Provable Accuracy Collapse in Embedding-Based Representations under Dimensionality Mismatch

The authors prove: For typical triplet tasks in contrastive learning, as long as the embedding dimension \(d\) is less than a constant multiple of the true dimension \(D\), the accuracy will "collapse" to the 50% baseline of a 1D random embedding, regardless of the optimizer used. Moreover, algorithmically, under the Unique Games Conjecture, this cannot be approximated in polynomial time.

Statistical Consistency and Generalization of Contrastive Representation Learning

This work is the first to establish the Fisher/statistical consistency of contrastive representation learning (CRL), showing that "minimizing upstream contrastive loss is equivalent to optimal downstream AUC-type retrieval performance." It further provides sharp generalization bounds dependent on the number of positive samples \(n\) and negative samples \(m\): \(O(1/m+1/\sqrt n)\) (supervised) and \(O(1/\sqrt m+1/\sqrt n)\) (self-supervised). This theoretically explains, for the first time, why using tens of thousands of negatives in CLIP/SimCLR continues to improve performance.

Text-Conditional JEPA for Learning Semantically Rich Visual Representations

This paper proposes TC-JEPA, which conditions the I-JEPA masked feature predictor additionally on image captions.

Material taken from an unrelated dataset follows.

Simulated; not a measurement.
{"formula": "Tl2O3", "space_group": "Ia-3", "property": "relaxed structure and ground state", "method": {"name": "r²SCAN0", "program": "dft", "in_general": "The crystal is relaxed with density functional theory in a plane-wave PAW code, using r²SCAN0, a hybrid of r²SCAN with a quarter of exact exchange, with spin. DFT starts from a learned potential's guess (PET-MAD or PET-OMat) where that lies near the starting structure, and from the starting structure too where the guess goes far. A few collinear magnetic orders are tried wherever a moment survives, and the relaxation keeps the starting symmetry unless such an order lowers it. All this is at 0 K, for perfectly ordered crystals, without zero-point energy, spin–orbit coupling, a Hubbard U or long-range dispersion forces. Here r²SCAN relaxes each crystal first and searches its magnetic orders. r²SCAN0 then relaxes it again on a coarser k-mesh, and its energy is corrected to the usual mesh by the change that r²SCAN shows between the two. In HSE06, where we tested it, that leaves an error of about 2 meV per atom in an insulator, and up to 20 in a metal. Where both functionals give a crystal no moments and a gap of over 0.15 eV, and r²SCAN shows that the coarser mesh displaces its structure, that is corrected in the same way."}, "caution": "Some of these results are doubtful; see the notes after them.", "structure": {"cell": {"a": 10.467}, "sites": [["Tl", "8a", 0, 0, 0], ["Tl", "24d", 0.2827, 0, 0.25], ["O", "48e", 0.0961, 0.1392, 0.6323]], "relaxed_in": "r²SCAN0", "starting_structure": "a measured one from the Crystallography Open Database", "before_relaxation": {"space_group": "Ia-3", "cell": {"a": 10.536}, "sites": [["Tl", "8a", 0, 0, 0], ["Tl", "24d", 0.2843, 0, 0.25], ["O", "48e", 0.1069, 0.1482, 0.6397]]}}, "values": {"volume_Å3_per_atom": 14.33, "density_g_per_cm3": 10.58, "formation_energy_eV_per_atom": -0.71, "band_gap_eV": 1.23, "least_direct_gap_eV": 1.23, "magnetic_order": "none"}, "measured": ["Measured at an unlisted temperature: a = 10.536 Å (Berastegui et al., Solid State Sciences 6, 433, 2004; COD 1535188). The relaxed volume is 1.9% smaller. In the measured cell, the relaxed fractional coordinates put every atom within 0.17 Å of its measured place. One Tl atom's 6 nearest O in the measured crystal lie at a mean of 2.42 Å, and in the relaxed one the same atoms lie at a mean of 2.25 Å. Either the calculation or the measurement may be at fault, since published coordinates are often much less sure than the cell."], "notes_on_the_results": {"notes": ["Relaxed Tl₂O₃: space group Ia-3, 40 atoms in the primitive cell, 14.33 Å³ per atom, 10.58 g/cm³", "Neighbours: Tl1 has 6 O at 2.25 Å [TlO₆ octahedron, angles 80 to 100°]. Tl2 has 6 O (2 at 2.20, 2 at 2.28 and 2 at 2.29 Å). O has 4 Tl at 2.20 to 2.29 Å. The shortest Tl–Tl distance is 3.47 Å.", "DFT ends in this structure both from the starting structure and from a learned potential's guess. Those two relaxations were in r²SCAN, from whose result r²SCAN0 went on.", "Formation energy: −0.710 eV per atom, from hcp Tl (space group P6_3/mmc) and O₂ molecules.", "Magnetism: no moments.", "r²SCAN0 began from r²SCAN's result, and ran on a coarser k-mesh. r²SCAN makes this crystal a metal, unlike r²SCAN0, so it can't correct the energy for that mesh, which may leave it off by up to about 20 meV per atom.", "r²SCAN had relaxed the crystal to 14.90 Å³ per atom.", "Band gap (r²SCAN0): 1.23 eV, direct, at Γ. On this structure r²SCAN has no gap. r²SCAN0 is meant for wide gaps. In our tests, those that it put under 5 eV were 0.8 eV too wide on average."], "on_the_method": {"caveats": ["On this structure r²SCAN has no gap. r²SCAN0 is meant for wide gaps. In our tests, those that it put under 5 eV were 0.8 eV too wide on average."]}}, "run_times": {"this_calculation": ["The learned potential PET-MAD, first guess at the structure, which DFT may not use (40 atoms): 13 s on 4 vCPUs (Intel Xeon).", "r²SCAN single point, 3 runs (40 atoms): from 9 s (3×3×3 k-mesh, spin-polarised) to 31 s (6×6×6 k-mesh) on 16 vCPUs, summing to 50 s.", "r²SCAN single point, 4 runs (40 atoms): from 8 s (3×3×3 k-mesh) to 71 s (32 k-points, spin-polarised, light settings) on 4 vCPUs, summing to 1.9 min.", "r²SCAN relaxation (40 atoms, 4×4×4 k-mesh, 4 steps): 3 s on one H100 GPU.", "r²SCAN relaxation (40 atoms, 3×3×3 k-mesh, 5 steps): 11 s on 16 vCPUs (Intel Xeon).", "r²SCAN0 relaxation (40 atoms, 3×3×3 k-mesh, 6 steps): 1.8 min on 32 vCPUs (AMD EPYC).", "r²SCAN single point with band energies, 4 runs (40 atoms, 5×5×5 k-mesh): from 8 s (bands at 7 k-points) to 37 s (bands at 89 k-points) on 16 vCPUs, summing to 76 s.", "r²SCAN0 single point (40 atoms, 3×3×3 k-mesh): 44 s on 16 vCPUs (Intel Xeon).", "r²SCAN0 single point with band energies (40 atoms, 3×3×3 k-mesh, bands at 1 k-point): 35 s on 32 vCPUs (AMD EPYC).", "Together these used 2.2 vCPU-hours and 3 s of an H100."]}}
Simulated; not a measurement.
{"formula": "RbCoF3", "space_group": "Pm-3m", "property": "relaxed structure and ground state", "method": {"name": "vdW-DF3-opt2", "program": "VASP 6.6.1", "in_general": "The crystal is relaxed with density functional theory in VASP, a plane-wave PAW code, using vdW-DF3-opt2, a nonlocal van der Waals functional, with spin. DFT starts from a learned potential's guess (PET-MAD or PET-OMat) where that lies near the starting structure, and from the starting structure too where the guess goes far. A few collinear magnetic orders are tried wherever a moment survives, and the relaxation keeps the starting symmetry unless such an order lowers it. All this is at 0 K, for perfectly ordered crystals, without zero-point energy, spin–orbit coupling or a Hubbard U. VASP gives the energies, forces and stresses, and our own optimiser moves the atoms and the cell, with the stress corrected for the finite cutoff.", "caveats": ["This functional's exchange is a GGA's, which makes a magnetic insulator's gap far too narrow, or closes it. In our test rev-vdW-DF2 gave NiCl₂ 1.0 eV, where HSE06 gave 4.2."]}, "notes": ["This functional's exchange is a GGA's, which makes a magnetic insulator's gap far too narrow, or closes it. In our test rev-vdW-DF2 gave NiCl₂ 1.0 eV, where HSE06 gave 4.2."], "values": {"volume_Å3_per_atom": 13.89, "density_g_per_cm3": 4.81, "formation_energy_eV_per_atom": -2.314, "band_gap_eV": 0.51, "least_direct_gap_eV": 0.53, "magnetic_order": "antiferromagnetic", "net_spin_moment_μB_per_formula_unit": 0.0, "largest_atomic_spin_moment_μB": 2.48}, "structure": {"cell": {"a": 4.111}, "sites": [["Rb", "1a", 0, 0, 0], ["Co", "1b", 0.5, 0.5, 0.5], ["F", "3c", 0, 0.5, 0.5]], "relaxed_in": "vdW-DF3-opt2", "starting_structure": "a calculated one from the Materials Cloud three-dimensional crystals database, as copied in the data set Massive Atomic Diversity", "before_relaxation": {"space_group": "Pm-3m", "cell": {"a": 4.081}, "sites": [["Rb", "1a", 0, 0, 0], ["Co", "1b", 0.5, 0.5, 0.5], ["F", "3c", 0, 0.5, 0.5]]}}, "notes_on_the_results": {"notes": ["Relaxed RbCoF₃: space group Pm-3m, 5 atoms in the primitive cell, 13.89 Å³ per atom, 4.81 g/cm³", "Neighbours: Rb has 12 F at 2.91 Å [RbF₁₂ cuboctahedron]. Co has 6 F at 2.06 Å [CoF₆ octahedron]. F has 2 Co at 2.06 Å (180° apart) and 4 Rb at 2.91 Å. The shortest Rb–Co distance is 3.56 Å.", "Formation energy: −2.314 eV per atom, from bcc Rb (space group Im-3m), ferromagnetic hcp Co (space group P6_3/mmc) and F₂ molecules.", "Magnetism: antiferromagnetic, with no net moment. Spins are opposed in all of the Co–Co pairs at 4.11 Å and in none at 5.81 Å. The spins form alternating (111) layers, 2.4 Å apart. The pairs that F bridges at over 140° are Co–F–Co at 4.11 Å (180°), all opposed. The moments within atomic spheres, whose radii are about 0.4 of each atom's shortest bond and so grow with it, are Co ±2.48 μB.", "This is the lowest state found from 19 collinear starts. On one structure close to the final one, rougher runs with fewer k-points give the states these energies in meV per Co, by the share of Co–Co pairs that are opposed: 2/3 at 4.11 Å, −28; 1/3 at 4.11 Å, −28; parallel, 0; this order (all at 4.11 Å), +14.4. With each relaxed and with the full k-points, this state lies 129 meV per Co below parallel spins. The order that is lowest in the list ends 77 meV per Co above this one.", "The starting symmetry leaves electrons in a partly filled degenerate level, so strains that split it were tried too, and led to this state. Parallel spins weren't found with it split alike, so the difference between the two isn't a coupling of spins alone, and isn't counted as one.", "Parallel spins lie far closer to this order in the list, so they have a lower state than the one that was relaxed. The final difference is then too large for a coupling of the spins, and isn't counted as one.", "Band gap (vdW-DF3-opt2): 0.51 eV, indirect. The least direct gap is 0.53 eV. That is in the zone of the magnetic cell, which is twice as large as the crystal's primitive cell and folds its bands."]}, "run_times": {"this_calculation": ["VASP, vdW-DF3-opt2 single point, 23 runs: from 24 s (5 atoms, 54 k-points, spin-polarised, light settings) to 2.4 min (10 atoms, 320 k-points, spin-polarised) on 16 vCPUs, summing to 23 min.", "VASP, vdW-DF3-opt2 single point (20 atoms, 64 k-points, spin-polarised, light settings): 4.8 min on 32 vCPUs (Intel Xeon).", "The learned potential PET-OMat, finite-difference Hessian to precondition DFT's relaxation, 9 runs: from 8 s to 14 s (both of those: 10 atoms) on 4 vCPUs (Intel Xeon), summing to 91 s.", "VASP, vdW-DF3-opt2 relaxation, 9 runs (spin-polarised): from 4.0 min (5 atoms, 256 k-points, 6 steps) to 72 min (10 atoms, 144 k-points, 7 steps) on 16 vCPUs, summing to 3.4 h.", "VASP, vdW-DF3-opt2 single point with band energies, 2 runs (10 atoms, 5×5×5 k-mesh, spin-polarised): 6.2 min (bands at 103 k-points) and 8.3 min (bands at 132 k-points) on 16 vCPUs.", "Together these used 66 vCPU-hours."]}}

By applying multi-layer sparse cross-attention, patch representations become predictable under textual "prompts," enabling the learning of semantically richer and dense prediction-friendly visual representations without contrastive loss.

The Geometric Mechanics of Contrastive Representation Learning: Alignment Potentials, Entropic Dispersion, and Cross-modal Divergence

This paper elevates the InfoNCE loss to a deterministic "population energy" over representation distributions using a measure-theoretic framework, proving that the unimodal case is convex and converges to a unique Gibbs equilibrium, while the symmetric multimodal case exhibits persistent negative symmetric KL coupling, which geometrically and inevitably induces a modality gap.

Understanding Self-Supervised Learning via Latent Distribution Matching

The authors unify contrastive, non-contrastive, and predictive SSL as "Latent Distribution Matching (LDM)": maximizing the log-likelihood of samples under an assumed latent model (alignment) + maximizing latent entropy (uniformity), and based on this, derive a nonlinear identifiable predictive SSL with a Kalman predictor.